6.4

Days Are Done: Closer EP

Music Reviews Days Are Done
Days Are Done: Closer EP

I do not envy folk musicians. When you’re just armed with some moody vocals and an acoustic guitar, it’s hard to stand out against all the other people who also came armed with moody vocals and acoustic guitars. The music such duos produce is usually lovely and well-meaning, the recordings clean and crisp, but like stock photos of sunsets posted on Instagram, it’s rare that one will be remembered more than a few moments after listening.

Unfortunately, Days are Done’s new EP, Closer, is just another stock photo, pleasant enough but hardly memorable. Billed as “Emmy & Adam & A Guitar” the British duo’s music is soulful and charming, but nothing here is anything beyond any pass-the-hat act you can see on any given Friday at your local coffeehouse.

“Never Let You Go” is the breakout song on the album, seemingly custom made for a commercial or the ending montage of a TV show. (It would have killed on Justified back in the day.) The song follows the “Mr. Brightside” formula, second verse, same as the first. But it’s rollicking enough that it should have been the lead single, hummable and passionate in delivery. Instead, they went with “Colours,” which, while drifting on a haunting, Nick Cave-esque melody, is so forgettable that halfway through, you can’t recall what the first verse was. “You” is much the same way—great harmonies, sure, but unremarkable in every other way.

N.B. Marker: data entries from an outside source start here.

Sr2PCl (R-3m) | DFT-LDA | conduction-band effective mass: 0.41 mₑ
InMg3Ge8 (R-3m, #166) | DFT (PBEsol) | atomic volume: 21.4 Å^3/atom
wurtzite boron phosphide, uniaxial strain ∥ [0001]: -3.6%, transverse dimensions constant | GFN1-xTB (tight binding) | E(ε) − E(0): 21.90 meV atom⁻¹ | tension-positive uniaxial stress: -16.91 GPa
NiBaPF (P4/nmm, #129) | DFT (PBEsol) | atomic volume: 18.1 Å^3/atom
TaHfCS (P-6m2, #187) | r2SCAN+SOC | atomic volume: 14.1 Å^3/atom
delta-SnAu, uniaxial strain ε = +0.5% along [0001] | r2SCAN meta-GGA | frequency of the lowest Γ-point optical mode (negative values denote imaginary frequencies): 49.24 1/cm
CdCu2SiSe2Te2 (C2, #5) | HISS | calculated band gap: 1.84 eV
YRbS2 (P63/mmc, #194) | r2SCAN meta-GGA | atomic volume: 27.4 Å^3/atom; vs measured: YRbS2 (R-3m): volume = 26.95 Å³/atom (302 K, diffraction)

DFT results

Within DFT-r2SCAN, Ba2ZnN2 [I4/mmm, No. 139] is found to have a density of 5.43 g/cm3, an E_hull (compound itself excluded from the hull) of -68 meV per atom and an E_coh per atom of 3.64 eV/atom.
Calculations on trigonal ZrTi2Se6 in P-3m1 (uniaxial [1-100] strain of -1.2%) with r²SCAN+D3(BJ) yield an average lateral strain of 0.272 %.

First-principles data

We ran HSE06 on Sn<sub>2</sub>BiPSe<sub>5</sub> (Cmc2<sub>1</sub>, No. 36) and found that its theoretical band gap E<sub>g</sub> is 0.00 eV. When In2Si2O7 (C2/m) (+2% uniaxial strain along [001]) is calculated with PBEsol, the elastic strain energy is 2.052 meV atom⁻¹ and the uniaxial normal stress (compression negative) is 2.936 GPa. When C8H9FN2O3 (P-1) is calculated with LDA (remark: doubtful: it includes the strain energy of another functional's geometry), the ΔE<sub>f</sub> is -0.56 eV atom⁻¹. When Lu<sub>2</sub>Co<sub>3</sub>NiSi<sub>4</sub> (C222, No. 21) is calculated with PET-OMat-S (machine-learned potential), the G<sub>Hill</sub> is 82.90 GPa, the modulus of elasticity (Hill average) is 209.1 GPa, the VRH Poisson's ratio is 0.261, the longitudinal sound speed in the polycrystalline material is 5.625 km/s, the polycrystalline transverse sound velocity is 3.197 km/s and the Debye temperature Θ<sub>D</sub> from the average sound velocity is 436.1 K. When TaMnAl<sub>2</sub> (P4/mmm, No. 123) (keeping the VMnAl<sub>2</sub> lattice) is calculated with PET-OMat-S (machine-learned potential), the incompressibility is 174 GPa. When MnFe<sub>2</sub>PtNi<sub>4</sub> (P4/mmm, No. 123) is calculated with mBEEF, the net spin moment is 1.60 Bohr magnetons per atom. When Pt<sub>3</sub>GeS<sub>4</sub> (Pmm2, No. 25) is calculated with N12, the density of states within about 0.2 eV of the Fermi energy is 0.522 states/eV per atom. When HfMoSeTe<sub>3</sub> (P-6m2, No. 187) is calculated with LDA (remark: doubtful: it includes the strain energy of another functional's geometry), the ΔE<sub>f</sub> is -0.57 eV atom⁻¹. We ran r²SCAN on CdRhTe (F-43m, No. 216) (remark: without LO-TO splitting) and found that its highest-frequency Γ mode without LO–TO splitting is 143 cm-1. We ran PBEsol on Zn<sub>2</sub>Sn<sub>2</sub>HgTe<sub>5</sub> (P1, No. 1) and found that its ρ is 6.711 g/cm^3, its mean nearest-neighbor separation is 2.719 angstrom, its lattice constant a is 6.611 angstrom, its b lattice parameter is 7.043 angstrom, its unit cell dimension c is 7.542 angstrom and its mean bond length between the Zn site and its 6 nearest neighbours is 3.102 angstrom. We ran PET-OMat-S (machine-learned potential) on Ba<sub>2</sub>TiBiSe<sub>6</sub> (R-3, No. 148) and found that its ΔE<sub>f</sub> is -1.12 eV atom⁻¹. When Ge<sub>2</sub>O<sub>3</sub>H<sub>2</sub> (R-3, No. 148) is calculated with HSE06+D3, the ρ is 3.319 g/cm^3, the mean nearest-neighbor separation is 1.608 angstrom, the unit cell dimension c is 16.07 angstrom and the mean bond length between the Ge site and its 4 nearest neighbours is 1.688 angstrom.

“On My Mind” is lyrically sweet, at least, joining the ranks of the homesick travel song, a lyrical postcard sent home to a much-missed someone. Accented with a dreamy mountain-inspired string section, it would fit perfectly on a Spotify mixtape or the last track on a road trip playlist, a nice way to fade out. But nothing on this album is ever going to be anyone’s New Favorite Song.

Despite the album’s obvious flaws, I almost wish there was more of it. A few more tracks like “Never Let You Go” might have counterbalanced the generic sleepiness of it all. Emmy and Adam show that they’ve got the chops to write a snappy hook and a melody that builds, but in releasing Closer as an EP, the bland-to-smart ratio is 3:1.

Closer is proof positive that Americans don’t have the monopoly on sleepy folk rock. There’s something unfathomably beautiful hidden here, but to the average listener, it’s not going to sound like anything new enough to grab hold of.